Electric grid failure might be the least of our many problems. Satellite systems would be destroyed. Internet, I-Phone, and navigational system could not survive. Charging of metal pipes in the ground would have dangerous side effects. National security and military systems would be placed in jeopardy. International banking would be halted. Commercial aviation and general transportation would cease. Even our cars would not work. And this is just the tip of the iceberg. We are utterly dependent on modern technology. As you read this, look around and consider what would cease to operate if an 1859-class Geostorm were to hit in 2012. Your bedroom rug would survive, but what else? It could resemble a "Twilight Zone" episode.

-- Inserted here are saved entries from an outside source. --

Task: estimate the PET-OMat-S (machine-learned potential) result for CrIrCo2 (Cmcm).
Answer: bulk modulus 225 GPa

Q: What does r²SCAN give for Zn substituting for Pd in Y2CoPdC (P4/mmm) (1 in 6)?
A: The density of states within about 0.4 eV of the Fermi level is 0.450 states/eV per atom.

Task: estimate the r²SCAN result for a neutral vacancy on the Ba sublattice in Ba2YAg3Bi4 (P-4m2) (30-atom cell).
Answer: mean outward shift of the defect site's first shell of neighbours -0.009 Å and largest shift of a host atom 0.104 Å

Task: estimate the LDA result for a RuAl2(100) slab (Fddd) (8.2 Å film).
Answer: work function 4.78 eV

Measurements on bulk Sb2SeTe2 (alloy, R-3m) find a band gap of 0.24 eV (300 K, infrared transmission).
Q: What does rev-vdW-DF2 give for a sheet of Sb2SeTe2 (C2/m) (1 layer)?
A: The calculated band gap is 0.66 eV.

Q: What does MACE-MPA-0 (machine-learned potential) give for Ta-site vanadium in Ta2Ni3Zn (P6_3/mmc) (1 in 12)?
A: The substitution energy is 0.13 eV.

Task: estimate the r2SCAN+D3(BJ) result for a neutral vacancy on the Zr sublattice (site 1 of 2) in ordered Hf0.6Zr0.4S1.8Se0.2 (P3m1) (45-atom cell, from the pure elements).
Answer: formation energy 7.82 eV

Task: estimate the r²SCAN result for Pd-site Fe (site 3 of 3) in Y3Pd2Cu (P-3m1) (1 in 12).
Answer: substitution energy 2.36 eV

Task: estimate the r²SCAN result for a neutral vacancy on the Bi sublattice in YIrBi (P31m) (27-atom cell, from the pure elements).
Answer: formation energy 1.94 eV

Task: estimate the HSE06 result for a neutral Hg-on-Se antisite in Na2HgSe2 (I4/mmm) (25-atom cell, from the pure elements) (remark: doubtful: it includes the strain energy of another functional's geometry).
Answer: formation energy 1.75 eV

In experiments on undoped CdTe (sphalerite, F-43m), the band gap is 1.5 eV (at Γ).
Q: What does DD-RSH-CAM give for Ni substituting for Cd in zinc-blende CdTe (F-43m) (1 in 16) (remark: doubtful)?
A: The calculated widest gap near the Fermi level is 1.354 eV and the calculated gap between filled and empty levels is 1.354 eV.

Q: What does r²SCAN give for Mn substituting for Nb in NbIr (P4/mmm) (1 in 16)?
A: The substitution energy is 0.79 eV.

Q: What does PET-MAD-S 1.6 (machine-learned potential) give for Ru5Pt2 (Immm)?
A: The volume is 14.0 Å³/atom.

Task: estimate the vdW-DF-cx result for a film, in (100) orientation, of Mn3Ga2Al2 (about 8 Å thick (on the ordered crystal's own axes)).
Answer: magnetic moment 1.02 μB/atom

Q: What does PBEsol give for PbAl2SnO6 (Amm2)?
A: The bulk modulus is 140 GPa.

Task: estimate the EV93 result for RbZnI3 (C2/m).
Answer: electron effective mass 0.50 m_e

Q: What does HSE06 give for the (010) surface of ThZrTiO6 (Cm) (7.8 Å film)?
A: The mean distance to the nearest neighbour is 1.945 Å, the distance between the film's outermost nuclei is 6.317 Å and the shortest distance between two atoms is 1.729 Å.

Q: What does optPBE-vdW give for a scandium(III) telluride(0001) slab (R-3c) (9.9 Å film)?
A: The electron affinity is 4.80 eV.

Task: estimate the HSE12s result for an Y3NiAl3Ge2(10-10) slab (P-62m) (6.0 Å film) (remark: doubtful: it includes the strain energy of another functional's geometry).
Answer: surface energy 1.25 J/m2

Q: What does HISS give for an Y6Al2C(111) slab (Fm-3m) (11.1 Å film) (remark: doubtful: it includes the strain energy of another functional's geometry)?
A: The surface energy is 1.05 J/m2.

Q: What does MACE-MPA-0 (machine-learned potential) give for Na2Li2IrO4 (C2/m) (remark: without LO-TO splitting)?
A: The highest zone-center phonon is 556 cm-1.

Task: estimate the r2SCAN+D3(BJ) result for Sb7As (Fmm2) (remark: doubtful: the cell and its end members may not have kept one structure).
Answer: energy of mixing from Sb and As in the Imma structure 9.086 meV/atom

Q: What does PBEsol give for a Ta2VO6(100) slab (P4_2/mnm) (7.1 Å film) (remark: not the ground state)?
A: The largest spin moment on one atom is 1.836 μB.

Q: What does r2SCAN+D3(BJ) give for a neutral vacancy on the Ba sublattice in Ba2Bi2Se5 (P-3m1) (36-atom cell)?
A: The mean outward shift of the defect site's first shell of neighbours is 0.164 Å and the largest shift of a host atom is 0.235 Å.

Task: estimate the PBEsol result for the neutral N interstitial in Hf6O (P-31m) (28-atom cell).
Answer: density of states within about 0.4 eV of the Fermi level 0.628 states/eV per atom

Q: What does PBEsol give for a calcium zirconate(010) slab (Cmcm) (20.7 Å film)?
A: The ionization potential is 3.10 eV.

Task: estimate the MACE-MPA-0 (machine-learned potential) result for a Pd2NiAu3Sn6(110) slab (C2/m) (4.0 Å film).
Answer: surface energy 0.62 J/m2

Q: What does r²SCAN give for a neutral vacancy on the Ba sublattice (site 2 of 3) in Ba3LaS4 (P2/c) (32-atom cell)?
A: The density of states within about 0.4 eV of the Fermi level is 0.241 states/eV per atom.

Task: estimate the r²SCAN result for a neutral Zn-on-Te antisite in ordered ZnSe0.75Te0.25 (I-42m) (32-atom cell, from the pure elements).
Answer: formation energy 4.03 eV

Task: estimate the HSE06 result for Al-site Ge in SrTiPt2Al (I-4m2) (1 in 5).
Answer: density of states within about 0.4 eV of the Fermi level 0.647 states/eV per atom

Task: estimate the HSE06 result for a RaI4(100) slab (P-1) (17.4 Å film).
Answer: calculated band gap 2.48 eV

Q: What does HSE06 give for Zn-site Cd in Mg5Zn4 (I4/mmm) (1 in 12)?
A: The density of states within about 0.4 eV of the Fermi level is 0.307 states/eV per atom.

How about people? Would we be OK? Most likely, yes. However, the magnetic field that protects our planet from such things could be temporarily damaged, with dangerous radiation reaching many parts of the earth. How then can mankind prepare for something like this? It is a critical question, the answer of which may hold our society's fate in the balance.

The blazing sun has power to drastically alter the human race. Should another 1859-class flare occur (or stronger), modern society would be at its mercy. Have you developed a contingency plan to survive in a world thrown back from the 21st century to pre-19th century sensibilities. What life was like before before modern technology may be enjoyable to read about or watch in movies. But the horrors we witnessed on 9-11 would not compare with the societal confusion and ultimate violence that would be born out of such an unfamiliar turn of events. Most people don't know how flipping a light switch on or off really works, so too few people appreciate the omnipotence of the sun and how a geomagnetic storm could essential end life as we know it on earth- with almost no warning. It gives one pause.